The employer had simply said that “she had too many demands” to respond, being too busy carrying out the restructure.
Within two days, W had tendered her resignation and advised that she did not wish to work out her notice period.The employer accepted the proposal and W received her months’ notice in lieu and her redundancy entitlement.
W later raised a personal grievance, claiming that she had been unjustifiably disadvantaged when Opus did not consider her offer to work in the temporary fixed term parental leave position after the restructure. Opus denied that she was unjustifiably disadvantaged and claimed that they had followed a fair process throughout the restructure.
Was W disadvantaged?
The Employment Relations Authority (“ERA”) had to determine whether Opus had acted in a way which led to W being disadvantaged. W claimed there was a breach of good faith during the restructure process, in that Opus had failed to adequately consider and respond to her offer to cover Ms D until her return from parental leave.
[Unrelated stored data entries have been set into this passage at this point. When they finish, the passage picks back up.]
We ran Tersoff (force field) on ordered Ge₀.₃₇₅Si₀.₆₂₅ (P3m1) (+3.38% shear strain between [1-100] and [0001]) and found that its elastic strain energy is 3.698 meV per atom and its shearing stress is 1.666 GPa. When ordered Si₀.₂₅Ge₁.₇₅Mo (Pm) (+1% biaxial strain in the (001) plane) is calculated with PET-OMAD-S (machine-learned potential), the elastic strain energy is 3.244 meV per atom and the mean in-plane stress σ_∥ (positive = tensile) is 3.354 GPa. When ordered Si₀.₅Ge₀.₂₅Sn₀.₂₅ (P3m1) (+1.5% biaxial strain in the (0001) plane) is calculated with PET-OMAD-S (machine-learned potential), the elastic strain energy is 4.488 meV per atom and the mean in-plane stress σ_∥ (positive = tensile) is 1.982 GPa. When ordered Mg₀.₂₅Zn₀.₇₅O (P3m1) (+1% biaxial strain in the (0001) plane) is calculated with DFT-PBE, the elastic strain energy is 1.639 meV per atom and the mean in-plane stress σ_∥ (positive = tensile) is 2.012 GPa. We ran DFT-PBE on tetragonal SrC₂ (-3% uniaxial strain along [110]) and found that its elastic strain energy is 6.174 meV per atom and its uniaxial stress σ (positive in tension) is -3.080 GPa. We ran EAM (force field) on PdPb₄ (Ccce) (+1% uniaxial strain along [010]) and found that its elastic strain energy is 0.077 meV per atom and its uniaxial stress σ (positive in tension) is 0.093 GPa. We ran PET-MAD-S 1.6 (machine-learned potential) on ordered Sn₀.₅Si₁.₅GeC (P3m1) (+2% biaxial strain in the (0001) plane, other dimensions held) and found that its elastic strain energy is 9.978 meV per atom and its mean in-plane stress σ_∥ (positive = tensile) is 4.538 GPa. We ran SevenNet-0+D3(BJ) (machine-learned potential) on ScYAl₂N₄ (P2/m) (-4.5% biaxial strain in the (010) plane, other dimensions held) and found that its elastic strain energy is 78.20 meV per atom and its mean in-plane stress σ_∥ (positive = tensile) is -27.57 GPa. We ran PET-MAD-S 1.6 (machine-learned potential) on TaNbMoP3 (P3m1) (+1% biaxial strain in the (0001) plane) and found that its elastic strain energy is 2.724 meV per atom and its mean in-plane stress σ_∥ (positive = tensile) is 2.814 GPa. We ran PBE+D3(BJ) on ZrSnS2Se2 (P3m1) (+1% uniaxial strain along [1-100]) and found that its elastic strain energy is 0.782 meV per atom and its uniaxial stress σ (positive in tension) is 1.088 GPa. We ran Tersoff (force field) on GeSi2 (I-4m2) (+2% uniaxial strain along [001]) and found that its elastic strain energy is 2.645 meV per atom and its uniaxial stress σ (positive in tension) is 2.053 GPa. We ran DFT-PBEsol on FeTeSe (Pmn2₁) (+1.5% uniaxial strain along [010], other dimensions held) and found that its elastic strain energy is 2.560 meV per atom and its uniaxial stress σ (positive in tension) is 3.085 GPa. When Cs2Na2Sb2O5 (Cm) (+2% biaxial strain in the (010) plane, other dimensions held) is calculated with MACE-MPA-0 (machine-learned potential), the elastic strain energy is 2.153 meV per atom and the mean in-plane stress σ_∥ (positive = tensile) is 0.647 GPa. When Ta₂Nb₂WC₅ (R3̄m) (-2% biaxial strain in the (0001) plane) is calculated with DFT-PBEsol, the elastic strain energy is 17.27 meV per atom and the mean in-plane stress σ_∥ (positive = tensile) is -12.86 GPa. When Ta₃SnS₆ (P6₃/mcm) (-1% biaxial strain in the (0001) plane) is calculated with CHGNet 0.3.0 (machine-learned potential), the elastic strain energy is 1.736 meV per atom and the mean in-plane stress σ_∥ (positive = tensile) is -1.420 GPa. When MoGeSi (I4mm) (+2% biaxial strain in the (001) plane) is calculated with PET-MAD-S 1.6 (machine-learned potential), the elastic strain energy is 15.05 meV per atom and the mean in-plane stress σ_∥ (positive = tensile) is 8.448 GPa.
crystal & space group & case & experimental value & theory & remark & result \\
\hline
NiCuAl$_{2}$ & No. 156 & - & - & EAM (force field) & doubtful: it relaxed to a cell whose proportions differ from the given one's by over 8% & volume 14 Å³/atom \\
CuHgCl4 & P-4m2 & - & - & PBE+D3 & doubtful: it includes the strain energy of another functional's geometry & formation energy -0.5 eV/atom \\
HfSi$_{2}$ & No. 225 & - & - & DFT (PBEsol) & - & formation energy 0.2 eV/atom \\
ordered Sc$_{0.6}$Al$_{0.4}$N & No. 12 & -3% biaxial strain in the (100) plane & - & DFT (PBEsol) & doubtful: the gap is so narrow that the bands may be inverted & mean electron effective mass 0.27 m_e \\
ordered Zr$_{0.5}$Hf$_{0.5}$N & No. 123 & on the lattice of ZrTiN2 & - & MACE-MPA-0 (machine-learned potential) & - & bulk modulus 397 GPa \\
TaVMoSi$_{6}$ & No. 3 & -1.2% biaxial strain in the (001) plane & - & DFT (PBE) & - & lattice constant a 4.621 Å; lattice constant b 6.419 Å; lattice constant c 4.694 Å; density 6.771 g/cm³; mean distance to the nearest neighbour 2.498 Å; shortest distance from Si to its first shell of neighbours 2.476 Å \\
MoTe$_{2}$ & - & two-dimensional (2D) nanosheet & - & PET-MAD-S 1.6 (machine-learned potential) & - & mean in-plane Young's modulus of the sheet 85.90 N/m \\
LaMnFeGe2 & I-4m2 & +1.5% uniaxial strain along [110] & - & DFT (PBE) & doubtful & net magnetic moment 0.4 μB/atom \\
HfMoN$_{2}$ & No. 187 & - & - & SCAN & - & formation energy -1.0 eV/atom \\
NaLiSO & P3m1 & - & - & LAK & - & volume 16 Å³/atom \\
Ag$_{3}$AuCl$_{4}$ & No. 215 & - & - & optB88-vdW & without LO-TO splitting & highest zone-center phonon frequency 205 cm-1 \\
sphalerite (ZnS) & - & -1% uniaxial strain along [111] & unstrained ZnS (F-43m): band gap 3.7 eV (295 K, optical transmission) & HSE06@PBE & - & calculated smallest direct gap 3.374 eV \\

triclinic RbSbF₃Br (space group P1̄) was studied in HSE06, where its theoretical lowest direct band-gap energy E_dir equals 4.970 eV.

Calculated properties

With r2SCAN with HSE06's shift, we obtain for amorphous Al0.7Li0.18Si0.12O1.38 (remark: a learned potential made the glass) a computed optical gap E_opt from Tauc extrapolation of 5.83 eV and a refractive index at 633 nm of 1.617.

Task: estimate the PBE+D3 result for KNaAg2Se2 [Cm] (remark: doubtful: it includes the strain energy of another functional's geometry).
Answer: energy of mixing ΔE_mix (reference states: KAg3Se2 and KNa3Se2, both in space group C2/m) -2.040 meV atom⁻¹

The ERA found that Opus had failed to act in good faith towards W when it refused to consider her request, both when the offer was made and later during the meeting to discuss the outcome of the interviews for the new position.
Employer breached duty of good faith
The ERA considered that Opus had a duty of good faith to discuss the situation and allow W to provide feedback on the decision not to take up her offer for that fixed term position. W did not have an opportunity to provide feedback on the decision, as she had done throughout the restructure proposal.
Significantly W was an extremely long-serving employee and the ERA found that a fair and reasonable employer would have at least provided some response, discussed that response with W and given her time to provide feedback on that final decision.
W had been unjustifiably disadvantaged. She was not awarded any lost wages but she did receive $3,000 in compensation.